THE DEEP END
2001 – USA 

Directors: Scott McGehee, David Siegel
Starring: Tilda Swinton, Goran Visnjic, Jonathan Tucker, Peter Donat, Josh Lucas, Raymond J. Barry


- Reviewed by Jerry

The Deep End Your teen-age son falls under the influence of a sleazy nightclub owner, who later gets the high school senior involved in a serious traffic accident. What's a mother to do? If you're Margaret Hall, a Lake Tahoe housewife with a U.S. Navy officer husband who's often away at sea, you confront good-for-nothing Darby Reese at his Reno club and make it clear he's to stay out of your son's life. He says he will, but you know he won't. Days later, you find Darby's body washed up on the shore near your lakefront home. Fearing your son, Beau (Jonathan Tucker), is involved in a murder, you tie an anchor to the feet of the corpse, load it into a boat and take it to an area of the lake where you don't think it will be found.

That's the set-up for The Deep End, an engrossing, finely tuned noir thriller that was written, directed and produced by a pair of sophomore Orange County, Calif., filmmakers, Scott McGehee and David Siegel. Based on Elisabeth Sanxay Holding's "The Blank Wall," The Deep End owes as much to Alfred Hitchcock as it does to the 1940s novel. (An earlier film incarnation, 1949's The Reckless Moment, starred Joan Bennett and James Mason.) Hitchcock was a master at taking ordinary people and placing them in extraordinary situations for the sake of suspense. And in The Deep End, McGehee and Siegel (who first collaborated on 1994's "Suture") do the same.

The screws tighten for Margaret (Scottish actress Tilda Swinton) with the arrival of Alek Spera (Goran Visnjic from NBC's "ER"), who has an explicit videotape of Beau and Darby during a sexual encounter. Alek offers to sell it to her for $50,000—or he will take it to the police. In the midst of everything else going on in her life, she desperately tries to raise the money. But that kind of cash isn't easy to come up with in 24 hours.

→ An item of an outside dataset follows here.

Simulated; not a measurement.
{"formula": "RbOs2O6", "space_group": "Fd-3m", "property": "magnetic ordering temperature, exchange couplings and magnons", "method": {"name": "r²SCAN linear response, with a classical Monte Carlo", "program": "The DFT code and UppASD 6.0.2", "known_error": "Our tests had too few crystals with such spins to give its error, but a weak ferromagnet's temperature can be over ten times too high."}, "notes": ["These values belong to the calculated collinear order, which may well not be the real one, and another order would have others.", "The spins are turned slightly, with all the electrons free to relax, and the energy is mapped on E = −Σ J e·e over pairs of unit vectors, so a positive J favours parallel spins.", "The response is on a k-mesh of 245 points, with 372 empty bands and a smearing of 0.1 eV.", "The model leaves out anisotropy, which can hold a collinear order against a small gain.", "The Curie–Weiss temperature is much rougher than an ordering temperature, and can have the wrong sign where couplings compete.", "A coupling's neighbours are the number of such pairs that an atom of its first site has, on average.", "The values leave out spin–orbit coupling.", "The remaining notes are on the crystal's structure and ground state.", "Without a U, r²SCAN can turn an insulating oxide or halide with moments into a metal.", "The magnetic orders were compared without spin–orbit coupling, which is strong on Os, and can change which is lowest.", "r²SCAN can give a metal moments that are too large, or that the real one lacks, and can choose the wrong order."], "caution": "Some of these results are doubtful; see the notes after them.", "values": {"neel_temperature_K": null, "mean_field_temperature_K": null, "curie_weiss_temperature_K": -861, "model_keeps_the_order": false, "magnon_bandwidth_meV": null, "mean_spins_with_what_they_induce_μB": {"Os": 1.33}, "chief_couplings": [{"pair": "Os–Os", "distance_Å": 3.58, "neighbours": 2, "spins": "opposed", "J_meV": -37.2}, {"pair": "Os–Os", "distance_Å": 3.58, "neighbours": 2, "spins": "opposed", "J_meV": -13.9}, {"pair": "Os–Os", "distance_Å": 3.58, "neighbours": 2, "spins": "parallel", "J_meV": -0.3}, {"pair": "Os–Os", "distance_Å": 6.19, "neighbours": 12, "spins": "33% opposed", "J_meV": {"from": -16.3, "to": -2.0}}, {"pair": "Os–Os", "distance_Å": 7.15, "neighbours": 12, "spins": "67% opposed", "J_meV": {"from": -4.2, "to": -1.9}}, {"pair": "Os–Os", "distance_Å": 7.99, "neighbours": 2, "spins": "opposed", "J_meV": -3.9}, {"pair": "Os–Os", "distance_Å": 7.99, "neighbours": 10, "spins": "60% opposed", "J_meV": -1.0}, {"pair": "Os–Os", "distance_Å": 9.46, "neighbours": 24, "spins": "33% opposed", "J_meV": {"from": -0.5, "to": 2.1}}]}, "structure": {"origin_choice": 2, "cell": {"a": 10.113}, "sites": [["Rb", "8a", 0.125, 0.125, 0.125], ["Os", "16d", 0.5, 0.5, 0.5], ["O", "48f", 0.434, 0.125, 0.125]], "relaxed_in": "r²SCAN", "starting_structure": "a measured one from the Crystallography Open Database"}, "ground_state": {"method": "r²SCAN", "program": "dft", "energy_above_hull_meV_per_atom": 0, "magnetic_order": "antiferromagnetic"}, "notes_on_the_results": {"notes": ["With all its spins parallel, the crystal lies 56 meV per spin above this order in r²SCAN, which is far less than in the model. So its spins don't follow the model, and none of these values can be relied on.", "An oxide or a halide without a gap is often a false metal, whose couplings can be far from the real crystal's.", "In this calculation it is a metal.", "All of one atom's couplings add up to: Os +83.0 meV. In such a sum each counts as positive where it favours this order. The model fades them out between 7 and 14 Å, and each sum is of the faded ones, though the chief couplings are given whole. Pairs that the crystal's symmetry relates have different couplings in this order, which no Heisenberg model on a rigid lattice would give. One cause may be that the order strains the cell, so that the pairs' lengths differ from those listed by up to 0.04 Å. The couplings are therefore averaged for all but the magnons, and then add up to: Os +28.4 meV. In the model, parallel spins lie 125 meV per spin above this order, with the structure held.", "Cooled in UppASD, the model ends in a spiral or canted state, 1.2 meV per spin below this order. That gain is 7.6% of the cooled state's energy. In that state the Os–Os pairs at 3.58 Å that are opposed in this order have a mean cosine of −0.08, and the Os–Os pairs at 6.19 Å that are parallel in this order have a mean cosine of −0.24.", "In a classical Monte Carlo (UppASD) the cooled state orders at 18 K, against 119 K in mean field. Since that state isn't the collinear order that was calculated, neither of its temperatures is given as a value. Couplings from small turns may not hold so far from the calculated order, so they suggest only that turning some spins would lower it. Many other orders have almost the same energy, and the order in which the simulated sample began may only be frozen in, so the Monte Carlo's figure is an upper bound.", "The remaining notes are on the crystal's structure and ground state.", "In its magnetic order, a distortion shifts atoms by up to 0.08 Å, which is averaged out in the structure that is given.", "Spin–orbit coupling takes the ground state's density of states at the Fermi level from 0.25 to 0.33 per eV per atom."]}, "run_times": {"this_property": ["r²SCAN single point (36 atoms, 36 k-points, spin-polarised, light settings): 11 s on 16 vCPUs (AMD EPYC).", "r²SCAN single point with exchange couplings (36 atoms, 245 k-points, spin-polarised): 68 min on 32 vCPUs (AMD EPYC).", "UppASD, classical Heisenberg Monte Carlo temperature scan with the model's ground state and spin waves (8 spins and 744 couplings per cell, supercells of some thousands of spins): 63 s on 16 vCPUs (AMD EPYC).", "Together these used 37 vCPU-hours."]}}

One of the big reasons The Deep End works as well as it does is because of Swinton's powerful performance. Don't be surprised in February if she's one of the five Oscar finalists for best actress. Her work is that good. Lacking the striking Hollywood looks of, say, an Ashley Judd or Charlize Theron, that makes Swinton's Margaret all the more believable. After roles in a series of little-seen movies—including an acclaimed turn as both a man and a woman over a span of 400 years in 1993's art-house release "Orlando"—this could be considered her breakout performance. 

Another high-water mark is the brilliant camerawork of Giles Nuttgens, winner of the best cinematography award when the film was screened at the Sundance Film Festival. Like so many Hitchcockian masterpieces, The Deep End is a visual gem. In one of the more interesting camera angles, Margaret is seen entering the kitchen through a drop of water hanging from a faucet.

The movie, however, does spring a few leaks. Why, for instance, didn't Margaret dump Darby's body in the deep end of the lake where it wouldn't be visible from the surface? And, sorry, but Alek's quick transformation from a blackmailing tough to a sympathetic nice guy is too much, too soon.

The relatively few odd moments are overshadowed by Swinton's brilliant turn as the mother who will do anything to protect her children. It truly is one of the year's best acting performances, male or female.